Bukka belongs to a group of representational paintings of natural subjects made for the exhibition. Another canvas, Sakura, depicts cherry blossoms clinging to branches. A surprising effect is created through the juxtaposition of the impasto flowers and the negative space of the branches, which have been left free of paint to expose glimpses of the white primed canvas. The result is sculptural, a relief in paint which responds to the play of light, another example of how the artist pushes the limits of his medium.
Light is integral to the artist's creation process as well. For many of his works, Ohba projects an image onto the canvas and paints the light, a process made more exacting by the difficult to distinguish hues of his iridescent paint. He has used this technique to inform his body of non-representational work as well. The composition for Spiral (transformation) #2 is based on a projection of a Buddhist mandala which has been abstracted into pure pattern.
A short documentary film screened at the artist's talk on 14 October showed the artist preparing a canvas for the work Spectrum. Bands of iridescent paint were generously poured over the painting surface, which lay flat on the studio floor amidst the humidifiers that keep the paint wet and workable for several hours. Perched above the work, Ohba steadied his anxiously shaking hand after several false starts before beginning the two and a half hour process of carving a precise checkered pattern into the paint with his brush.

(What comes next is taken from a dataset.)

DFT code (PAW, 480 eV, dipole correction) relaxed up to 6 Å on each side of the interface, and the same atoms of each slab alone, for up to three pairs of endings. The values are those of the pair with the highest work of separation less the cost of its two cuts, which is the potential's less what the bare slabs gain in DFT. Band edges are those of the unstrained bulk crystals in HSE06, plus any spin–orbit shift from r²SCAN in VASP, lined up by the atoms' potentials in each slab's middle, and followed to the interface along any field there.", "check_against_measurements": {"summary": "The valence offsets were compared with published measurements on 103 pairs, whatever face was measured, and the conduction offsets on 40, many of them derived from measured gaps. They were 0.91 and 0.93 eV off (root mean square). Half of the valence offsets were within 0.38 eV, but 19 missed by over 1 eV, and the worst by 3.9 eV. Sorted afterwards, those with a face that is said to be made neutral by a partly filled plane, or with a warning of a field, did no better than predicting no change, and those with a gap of over 6 eV were about 1.2 eV off. The work and the dipole are unchecked. About a fifth of the library was added after this comparison: most of its magnets, ordered alloys and semimetals, every crystal of over 24 atoms, and those with Pr, Nd or a noble gas.", "properties": {"valence offset": {"bar": "missed, with a mean error in a change of 0.92 eV, against a bar of 0.35 and 1.76 for predicting no change", "least_change_taken_as_resolved": "0.95 eV"}, "conduction offset": {"bar": "missed, with a mean error in a change of 0.70 eV, against a bar of 0.35 and 1.42 for predicting no change", "least_change_taken_as_resolved": "0.95 eV"}}}, "warnings": ["Nothing tests how far the two crystals would react in time, or whether this interface could be grown. Other faces, endings or oxygen contents can give very different values."], "caution": "Some of these results are doubtful; see the notes after them.", "substrate": {"formula": "SrP", "space_group": "P-62m", "lattice_lengths_A": [8.055, 8.055, 6.027], "face": "(10-10)", "cells_in_the_ending": 1, "outer_planes_before_relaxing": "SrP₂, Sr at 0.4 Å, Sr₂P₂ at 2.5 Å", "on_the_relaxed_bare_face": "each element's outermost atom lies at a depth of 0.0 Å for Sr and 0.2 Å for P", "hse06_gap_eV": 1.14, "r2scan_rvv10_gap_without_spin_orbit_coupling_eV": 0.73, "spin_orbit_coupling_included": true, "bare_ionisation_energy_eV": 3.21, "bare_electron_affinity_eV": 2.07}, "film": {"formula": "WS2", "space_group": "P6_3/mmc", "lattice_lengths_A": [3.167, 3.167, 12.419], "face": "(0001)", "cells_in_the_ending": 1, "outer_planes_before_relaxing": "S, W at 1.6 Å", "on_the_relaxed_bare_face": "each element's outermost atom lies at a depth of 0.0 Å for S and 1.6 Å for W", "note": "The lattice lengths are the unstrained crystal's, and the bare levels the strained film's.", "hse06_gap_eV": 1.5, "r2scan_rvv10_gap_without_spin_orbit_coupling_eV": 1.11, "spin_orbit_coupling_included": true, "bare_ionisation_energy_eV": 5.25, "bare_electron_affinity_eV": 3.75}, "fit": "12 cells of WS₂(0001) on 2 of SrP(10-10), with [11-20] along [0001], in 97.1 Å² and 240 atoms; the film is strained by −2.1% and −4.9% in the plane and +2.3% along its normal", "values": {"valence_offset_eV": -0.37, "conduction_offset_eV": -0.01, "work_of_separation_J_per_m2": 0.7, "shortest_distance_across_A": 2.97, "interface_dipole_eV": 1.67, "alignment": "between types I and II, as the two conduction edges are nearly level"}, "standard_errors": {}, "definitions": {"valence_offset_eV": "The film's valence edge less the 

"Al", "Sb", "Al", "Sb", "Al", "Sb", "Sb", "Sb", "Sb", "Sb", "Sb", "Al", "Al", "Al", "Al", "Al", "Al", "Os", "Os", "Os", "Os", "Os", "Os", "Os", "Os", "Os", "Os", "Os", "Os", "Os", "Os", "Os", "Os", "Os", "Os", "Os", "Os", "Os", "Os", "Os", "Os", "Os", "Os", "Os", "Os", "Os", "Os", "Os", "Os", "Os", "Os", "Os", "Os", "Os", "Os", "Os", "Os", "Os", "Os", "Os", "Os", "Os", "Os", "Os", "Os", "Os", "Os", "Os", "Os", "Os", "Os", "Os", "Os", "Os", "Os", "Os", "Os", "Os", "Os", "Os", "Os", "Os", "Os", "Os", "Os", "Os", "Os", "Os", "Os", "Os", "Os", "Os", "Os", "Os", "Os", "Os", "Os", "Os", "Os", "Os", "Os", "Os", "Os", "Os", "Os", "Os", "Os", "Os", "Os", "Os", "Os", "Os", "Os"], "cartesian_positions_angstrom": [[-12.05, 6.606, -18.697], [-3.847, 8.919, -18.713], [-0.844, 2.353, -18.691], [-8.482, 10.055, -18.714], [-7.383, 5.432, -18.698], [-1.93, 6.968, -18.661], [-4.658, 6.201, -18.682], [-5.774, 10.841, -18.699], [-6.572, 8.139, -18.696], [0.0, 5.062, -18.651], [-9.311, 7.376, -18.69], [2.7, 5.807, -18.668], [-2.748, 4.276, -18.64], [-5.482, 3.509, -18.652], [0.788, 7.758, -18.643], [1.88, 3.118, -18.666], [-5.802, 5.107, -16.619], [-8.589, 4.314, -16.636], [-3.144, 5.824, -16.599], [-2.317, 8.522, -16.602], [-8.809, 11.598, -16.627], [0.701, 1.946, -16.614], [-1.974, 1.214, -16.593], [-10.487, 6.255, -16.617], [-6.937, 9.686, -16.614], [-9.626, 8.944, -16.601], [-1.166, 3.905, -16.548], [-4.976, 7.779, -16.61], [-7.769, 6.954, -16.607], [-0.382, 6.608, -16.54], [1.556, 4.657, -16.531], [-3.923, 3.138, -16.487], [-6.54, 7.937, -14.643], [2.978, 6.071, -14.564], [2.1, 2.033, -14.602], [-2.158, 2.646, -14.543], [-0.959, 8.096, -14.54], [-8.952, 5.844, -14.488], [-3.834, 8.948, -14.437], [-4.368, 4.925, -14.376], [0.023, 5.012, -14.364], [-8.424, 10.05, -14.378], [-9.031, 12.374, -12.162], [-11.093, 7.646, -11.985], [-2.239, 1.84, -11.934], [-1.946, 7.63, -11.974], [-4.221, 6.16, -11.927], [-6.486, 7.61, -11.98], [0.198, 6.141, -11.845], [-8.795, 6.278, -11.817], [-8.813, 10.813, -9.953], [-8.732, 4.547, -9.83], [-6.491, 3.082, -9.852], [-6.601, 9.296, -9.898], [-4.378, 4.696, -9.73], [-10.927, 9.196, -9.812], [-2.21, 3.214, -9.693], [0.069, 4.589, -9.722], [-8.742, 12.304, -7.698], [-2.175, 7.737, -7.656], [-6.601, 7.772, -7.683], [-8.731, 6.146, -7.657], [-10.921, 7.668, -7.639], [-2.155, 1.538, -7.632], [-4.407, 6.258, -7.592], [0.018, 6.206, -7.611], [-6.555, 9.27, -5.463], [-6.555, 3.09, -5.463], [-10.925, 9.27, -5.463], [-2.185, 3.09, -5.463], [-8.74, 4.635, -5.463], [-4.37, 4.635, -5.463], [-8.74, 10.816, -5.463], [0.0, 4.635, -5.463], [-8.74, 6.18, -3.278], [-4.37, 6.18, -3.278], [0.0, 0.0, -3.278], [0.0, 6.18, -3.278], [-6.555, 7.725, -3.278], [-2.185, 7.725, -3.278], [-10.925, 7.725, -3.278], [-2.185, 1.545, -3.278], [-6.555, 9.27, -1.092], [-6.555, 3.09, -1.092], [-10.925, 9.27, -1.092], [-2.185, 3.09, -1.092], [-8.74, 4.635, -1.092], [-4.37, 4.635, -1.092], [-8.74, 10.816, -1.092], [0.0, 4.635, -1.092], [-8.74, 6.18, 1.092], [-4.37, 6.18, 1.092], [0.0, 0.0, 1.092], [0.0, 6.18, 1.092], [-6.555, 7.725, 1.092], [-2.185, 7.725, 1.092], [-10.925, 7.725, 1.092], [-2.185, 1.545, 1.092], [-6.555, 9.27, 3.278], [-6.555, 3.09, 3.278], [2.185, 3.09, 3.278], [-2.185, 3.09, 3.278], [-8.74, 4.635, 3.278], [-4.37, 4.635, 3.278], [-8.74, 10.816, 3.278], [0.0, 4.635, 3.278], [-8.74, 6.18, 5.463], [-4.37, 6.18, 5.463], [0.0, 0.0, 5.463], [0.0, 6.18, 5.463], [-6.555, 7.725, 5.463], [-2.185, 7.725, 5.463], [-10.925, 7.725,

When I asked what he was thinking about as he started to paint, wondering what caused him to appear so anxious, Ohba replied, only half joking, that he would think about how the wasted paint that dripped off the sides of the canvas cost him around 200GBP. His process is also about striving for perfection through repetition, and he references the Buddhist practice of copying calligraphy thousands of times over to achieve a pure and flawless product. With this practice as his model, one can understand the trembling of his hand.
As a final note, I should mention that the iridescent paint is incredibly difficult to photograph, so my pictures do not do the works justice. One must see them in person to fully appreciate the subtlety of their shimmering surfaces.